What are you hoping for today, friend? What are you wishing for, trying to make happen, working yourself to the bone in order to bring to pass? What if I were to tell you that you would not be fulfilled, even if that legacy or that promise or that goal came to fruition, if you don’t first know Christ? It’s true. Consider a few passages of Scripture with me for a moment:

"What profit has a man from all his labor in which he toils under the sun? 
One generation passes away, and another generation comes; but the earth abides forever.”
~Eccelesiastes 1:3-4

“The grass withers, the flower fades, but the word of our God stands forever.”
~Isaiah 40:8

“You will show me the path of life; in Your presence is fullness of joy; at Your right hand are pleasures forevermore.”
~Psalm 16:11

“The Lord will guide you continually, and satisfy your soul in drought, and strengthen your bones; you shall be like a watered garden, and like a spring of water, whose waters do not fail.”
~Isaiah 58:11

The truth is that as great as goals and dreams are, as wonderful as it even is to see God so faithfully fulfill a promise He has made to one of His children (as he does several chapters later in the birth of Abraham and Sarah’s son, Isaac!), what is far more lasting and fulfilling is being in relationship with God Himself. The Giver truly is far greater than even His most amazing and best of gifts. 

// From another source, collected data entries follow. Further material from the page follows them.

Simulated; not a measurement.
{"formula": "MnNi4Zn7", "space_group": "P-1", "property": "altermagnetism and spin splitting", "method": {"name": "r²SCAN", "program": "dft", "known_error": "Its classing of a given order agreed with a second analysis for all 137 antiferromagnets in our tests, so it is as sure as the calculated order and structure."}, "notes": ["The remaining notes are on the crystal's structure and ground state.", "r²SCAN can give a metal moments that are too large, or that the real one lacks, and can choose the wrong order."], "structure": {"cell": {"a": 4.554, "b": 5.161, "c": 6.828, "alpha": 78.43, "beta": 71.45, "gamma": 89.48}, "sites": [["Mn", "1a", 0, 0, 0], ["Ni", "2i", 0.169, 0.4218, 0.3261], ["Ni", "2i", 0.324, 0.8417, 0.6719], ["Zn", "1c", 0, 0.5, 0], ["Zn", "2i", 0.1754, 0.9133, 0.3461], ["Zn", "2i", 0.3273, 0.3421, 0.6523], ["Zn", "2i", 0.4977, 0.2534, 0.0082]], "relaxed_in": "r²SCAN", "starting_structure": "a calculated one from the Alexandria database"}, "values": {"is_altermagnet": false, "largest_spin_moment_within_a_sphere_μB": 3.62}, "ground_state": {"method": "r²SCAN", "program": "dft", "energy_above_hull_meV_per_atom": 99, "magnetic_order": "antiferromagnetic"}, "notes_on_the_results": {"notes": ["In the calculated order, spins are parallel out to 4.55 Å, and opposed in all of the Mn–Mn pairs at 5.16 Å and in none at 6.83 Å. The real crystal's pattern can be another.", "It isn't an altermagnet, since a translation takes one spin's atoms to the other's, which makes the two spins' bands the same at every k-point. None of the orders that were searched is one."]}}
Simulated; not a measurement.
{"formula": "CsVN2", "space_group": "Fd-3m", "property": "effective masses", "method": {"name": "r²SCAN without spin–orbit coupling or phonons, as the bare bands' conductivity masses, averaged over each edge's carriers at 300 K", "program": "The DFT code and BoltzTraP2 26.3.1", "known_error": "In our tests against HSE06 with spin–orbit coupling, r²SCAN's mean masses were 8% off for the electrons of 12 semiconductors and 13% off for the holes of nine, which were mostly too light."}, "notes": ["The distance to the next band is the least at one k-point, among the states within 0.1 eV of the edge."], "structure": {"origin_choice": 2, "cell": {"a": 8.316}, "sites": [["Cs", "8a", 0.125, 0.125, 0.125], ["V", "8b", 0.375, 0.375, 0.375], ["N", "16d", 0.5, 0.5, 0.5]], "relaxed_in": "r²SCAN", "starting_structure": "a calculated one from the Materials Project"}, "values": {"electron_mass_mₑ": 0.38, "electron_density_of_states_mass_mₑ": 0.71, "effective_density_of_conduction_states_at_300_K_per_cm3": 1.5e+19, "conduction_bottom_at": "Γ", "distance_to_the_next_conduction_band_eV": 0.0, "hole_mass_mₑ": 0.32, "hole_density_of_states_mass_mₑ": 2.9, "effective_density_of_valence_states_at_300_K_per_cm3": 1.3e+20, "valence_top_at": "L", "distance_to_the_next_valence_band_eV": 0.0}, "ground_state": {"method": "r²SCAN", "program": "dft", "energy_above_hull_meV_per_atom": 0, "magnetic_order": "none"}, "notes_on_the_results": {"notes": ["Two bands meet at the conduction bottom, to within 5 meV.", "The remaining notes are on the crystal's structure and ground state.", "At its size, the gap in r²SCAN is typically 20 to 40% too narrow, by our tests, and can be under half the real one."]}, "run_times": {"this_property": ["r²SCAN single point with band energies, 3 runs (8 atoms, 6×6×6 k-mesh): from 3 s (bands at 20 k-points) to 8 s (bands at 70 k-points) on 4 vCPUs (AMD EPYC), summing to 17 s.", "r²SCAN single point with band energies, 3 runs (8 atoms, 6×6×6 k-mesh): from 4 s to 11 s (both of those: bands at 320 k-points) on 16 vCPUs (AMD EPYC), summing to 25 s.", "BoltzTraP2, band interpolation and Boltzmann transport (8 atoms, 5 bands, 443 irreducible k-points): 12 s on 4 vCPUs (Intel Xeon).", "Together these used 8.6 vCPU-minutes."]}}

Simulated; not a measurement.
{"formula": "Zn4SeS3", "space_group": "P-43m", "property": "core-level shift in X-ray photoemission", "of": {"line": "Se 3d", "reference": "2H-NbSe₂, in space group 194"}, "method": {"name": "r²SCAN without spin–orbit coupling, with a core electron taken out of one atom in a supercell of 32 atoms, and the valence electrons relaxed (ΔSCF). Our own script subtracts the reference crystal's result", "program": "VASP 6.6.1, with our DFT code and pydefect 0.10.1 for a charged supercell's images", "known_error": "In our tests on 31 lines of mostly covalent crystals with a gap and no oxygen or halogen, it missed the measured shifts by 0.3 eV on average, usually too high, and by about 0.9 in diamond, AlN and ZnS, while in ionic oxides most shifts were about 1 eV too high."}, "notes": ["The hole leaves the supercell charged. The screening part includes a correction of +0.42 eV for its periodic images, with the electrons' permittivity of 5.7 that our DFT code gives in r²SCAN.", "Counted from the valence band's top, as the known error's measurements of such crystals are too, a shift tells as much of that top as of the atom's charge. Counted from the Fermi level, as most spectra are, the line would lie higher by up to that top's real distance from the conduction band. The top is r²SCAN's, whose error differs between kinds of state, so a small shift between two crystals with unlike tops may be the functional's.", "A positive shift is a higher binding energy than the reference's. The initial-state part is from the level's depth in the ground state, and the screening part is positive where the hole is screened less well than in the reference. Satellites, vibrations and surfaces are left out.", "The level's depth is from the crystal's own cell, and the screening part from two runs of the supercell with the same settings, with the hole and without. There the hole's atom is a species of its own, and the others may have softer PAW files.", "The reference was calculated at its measured structure.", "The remaining notes are on the crystal's structure and ground state.", "The gap in r²SCAN is typically 20 to 30% too narrow, by our tests."], "structure": {"cell": {"a": 5.459}, "sites": [["Zn", "4e", 0.2563, 0.2563, 0.2563], ["Se", "1a", 0, 0, 0], ["S", "3c", 0, 0.5, 0.5]], "relaxed_in": "r²SCAN", "starting_structure": "an ordered model of a disordered alloy, made by putting other elements into a structure from the Materials Project or the Crystallography Open Database and relaxing it with the learned potential PET-OMat"}, "values": {"binding_energy_from_the_valence_band_top_eV": 53.26, "binding_energy_shift_eV": 0.16, "initial_state_part_eV": -0.75, "screening_part_eV": 0.91, "counted_from": "the valence band's top", "reference_counted_from": "the Fermi level"}, "ground_state": {"method": "r²SCAN", "program": "our DFT code", "energy_above_hull_meV_per_atom": 8, "magnetic_order": "none"}, "run_times": {"this_property": ["Our DFT code, r²SCAN DFPT permittivity and Born charges with their ground state (8 atoms, 108 k-points, 108-point k-mesh for the density and further k-points of its own for the field's response): 41 s on 4 vCPUs (AMD EPYC).", "pydefect, image-charge correction: 2 s on 4 vCPUs (AMD EPYC).", "Its runs, timed or not, include those on its reference."]}}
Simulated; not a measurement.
{"formula": "CaZnSi2N4", "space_group": "I-4", "property": "large polarons", "method": {"name": "r²SCAN, by Fröhlich's model and Feynman's solution of it, from the band masses, the Born charges and the vibrations at Γ", "program": "dft", "known_error": "In our tests on six simple semiconductors and halides, the electrons' coupling lay within 20% of the value that follows from measurements in five (listed by Devreese, arXiv:cond-mat/0004497) and was half of it in CuCl (whose measured phonon we took from memory), and holes, edges of d or f bands and compounds of Pb, Bi or Po weren't tested."}, "notes": ["Masses are in electron masses, at the polar phonons' energy from each band edge, and α is the Fröhlich coupling. The model leaves out short-range forces, which can trap a carrier whatever its α.", "Here k is in the reciprocal vectors of the cell that is given.", "The remaining notes are on the crystal's structure and ground state.", "The gap in r²SCAN is typically 20 to 30% too narrow, by our tests."], "values": {"electron_frohlich_coupling": 1.01, "electron_polaron_binding_meV": 75, "electron_polaron_mass_m_e": 0.43, "hole_frohlich_coupling": 3.27, "hole_polaron_binding_meV": 252, "hole_polaron_mass_m_e": 7.3, "mean_longitudinal_polar_phonon_meV": 74}, "structure": {"cell": {"a": 4.848, "c": 7.637}, "sites": [["Ca", "2a", 0, 0, 0], ["Zn", "2c", 0, 0.5, 0.25], ["Si", "2b", 0, 0, 0.5], ["Si", "2d", 0, 0.5, 0.75], ["N", "8g", 0.168, 0.2344, 0.6351]], "relaxed_in": "r²SCAN", "starting_structure": "a calculated one from the Open Quantum Materials Database"}, "ground_state": {"method": "r²SCAN", "program": "dft", "energy_above_hull_meV_per_atom": 89, "magnetic_order": "none"}, "notes_on_the_results": {"notes": ["ε∞ is 4.95 and ε₀ is 12.0, and 1/ε∞ − 1/ε₀, as a mean over directions, is 0.119. The longitudinal polar modes that screen most lie between 29 and 124 meV. One mean stands for them only roughly.", "Electrons, at Γ: the conductivity mass is 0.36, and α uses ⟨√m⟩² = 0.36. Summed over the polar modes, α is 1.01, and with a mean phonon of 74 meV the length √(ħ/2mω) is 12.0 Å. The polaron is bound by 75.4 meV, and its mass is 0.43.", "Holes, at the zone-boundary point k = (0.5, 0.5, 0.5): the conductivity mass is 3.3, and α uses ⟨√m⟩² = 3.7. Summed over the polar modes, α is 3.27, and with a mean phonon of 74 meV the length √(ħ/2mω) is 3.7 Å. The polaron is bound by 252 meV, and its mass is 7.3. By direction and band, the masses run from about 2.4 to 11 or more, so one mass stands for them only roughly. So heavy a carrier, with so short a length, may really be a small polaron, which this model doesn't describe. Another valley at a point near k = (0.44, 0.09, 0.46), 0.09 eV further from the gap, is left out."]}, "run_times": {"this_property": ["r²SCAN DFPT Γ-point phonons, permittivity and Born charges with their ground state (8 atoms, 5×5×5 k-mesh, further k-points of its own for the field's response): 12 s on 16 vCPUs (Intel Xeon).", "r²SCAN single point with band energies, 5 runs (8 atoms, 5×5×5 k-mesh): from 5 s (bands at 8 k-points) to 18 s (bands at 49 k-points) on 4 vCPUs (Intel Xeon), summing to 49 s.", "Together these used 6.5 vCPU-minutes."]}}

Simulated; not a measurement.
{"formula": "NbMnP", "space_group": "Pnma", "property": "magnetic ground state among collinear orders", "method": {"name": "r²SCAN", "program": "dft", "known_error": "On metals of V to Ni other than oxides and halides in our tests, it told rightly whether a magnet has a net moment or is an antiferromagnet in 82 of 96, made strong magnets' net moments 14% too large on average, and gave moments to 13 of 22 that have no magnetic order."}, "notes": ["The moments are spins alone, and a site's is that within a sphere whose radius is about 0.4 of its atom's shortest bond.", "r²SCAN can give a metal moments that are too large, or that the real one lacks, and can choose the wrong order."], "caution": "Some of these results are doubtful; see the notes after them.", "structure": {"cell": {"a": 6.22, "b": 3.504, "c": 7.421}, "sites": [["Nb", "4c", 0.0331, 0.25, 0.1669], ["Mn", "4c", 0.1393, 0.25, 0.5612], ["P", "4c", 0.2671, 0.25, 0.8679]], "relaxed_in": "r²SCAN", "starting_structure": "a calculated one from the Materials Project"}, "values": {"magnetic_order": "antiferromagnetic", "kind_of_order_is_decided_in_this_method": true, "net_moment_μB_per_formula_unit": 0.0, "site_moments_μB": {"Mn": [2.48, -2.48]}, "list_of_orders": [{"order": "the ground state's order (spins opposed in none of the Mn–Mn pairs at 2.63 Å, all at 4.23 Å and all at 5.54 Å)", "energy_meV_per_magnetic_atom": -87}, {"order": "spins opposed in none of the Mn–Mn pairs at 2.63 Å, half at 4.23 Å and half at 5.54 Å", "energy_meV_per_magnetic_atom": -57}, {"order": "spins opposed in all of the Mn–Mn pairs at 2.63 Å, all at 4.23 Å and all at 5.54 Å", "energy_meV_per_magnetic_atom": -13.1}, {"order": "parallel spins", "energy_meV_per_magnetic_atom": 0}]}, "measured": ["The measured magnetic order is antiferromagnetic, noncollinear, with the cell not enlarged (quoted by Kotegawa et al., arXiv:2305.02028, 2023).", "The measured ordered moment of its Mn atoms is 1.2 μB (quoted by Kotegawa et al., arXiv:2305.02028, 2023).", "A real order can be non-collinear, or repeat over a longer distance than any of the few arrangements that are calculated.", "An ordered moment that is measured by neutrons includes the orbital part, and in an antiferromagnet is lowered by zero-point fluctuations of the spins, while a calculated one is the spin within a sphere."], "ground_state": {"method": "r²SCAN", "program": "dft", "energy_above_hull_meV_per_atom": 0}, "notes_on_the_results": {"notes": ["By their coarse meshes of k-points, the list's energies can be several meV off.", "Spins are parallel out to 3.50 Å, and opposed in all of the Mn–Mn pairs at 4.19 Å and in all at 4.33 Å. The spins form (100) layers 1.4 to 1.7 Å apart, two up and two down.", "This is the lowest state found from 19 collinear starts. The list's distances and energies, per Mn, are from rougher runs with fewer k-points, on the structure relaxed from parallel spins. With the two compared states relaxed and with the full k-points, this state lies 95 meV per Mn below parallel spins. The list leaves out further states, from +11.6 up."]}}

Leaving behind a wonderful legacy and desiring to see promises of God be fulfilled are wonderful goals. But we make a grave mistake when we do as Sarah did and jump ahead of God out of a wrong belief that our God-given legacy will be more fulfilling to us than God is Himself. 

Whatever your life goals may be in this season and whatever legacy you may be working towards being able to leave behind, temper that zeal just a bit with the truths of God’s Word. Remember that all our work is empty vanity apart from Christ. Remember that walking by the Spirit is what must become our practice if we want to live a truly fruitful, fulfilling life on this earth. And that is only done through Bible study, prayer, and seeking the face of God.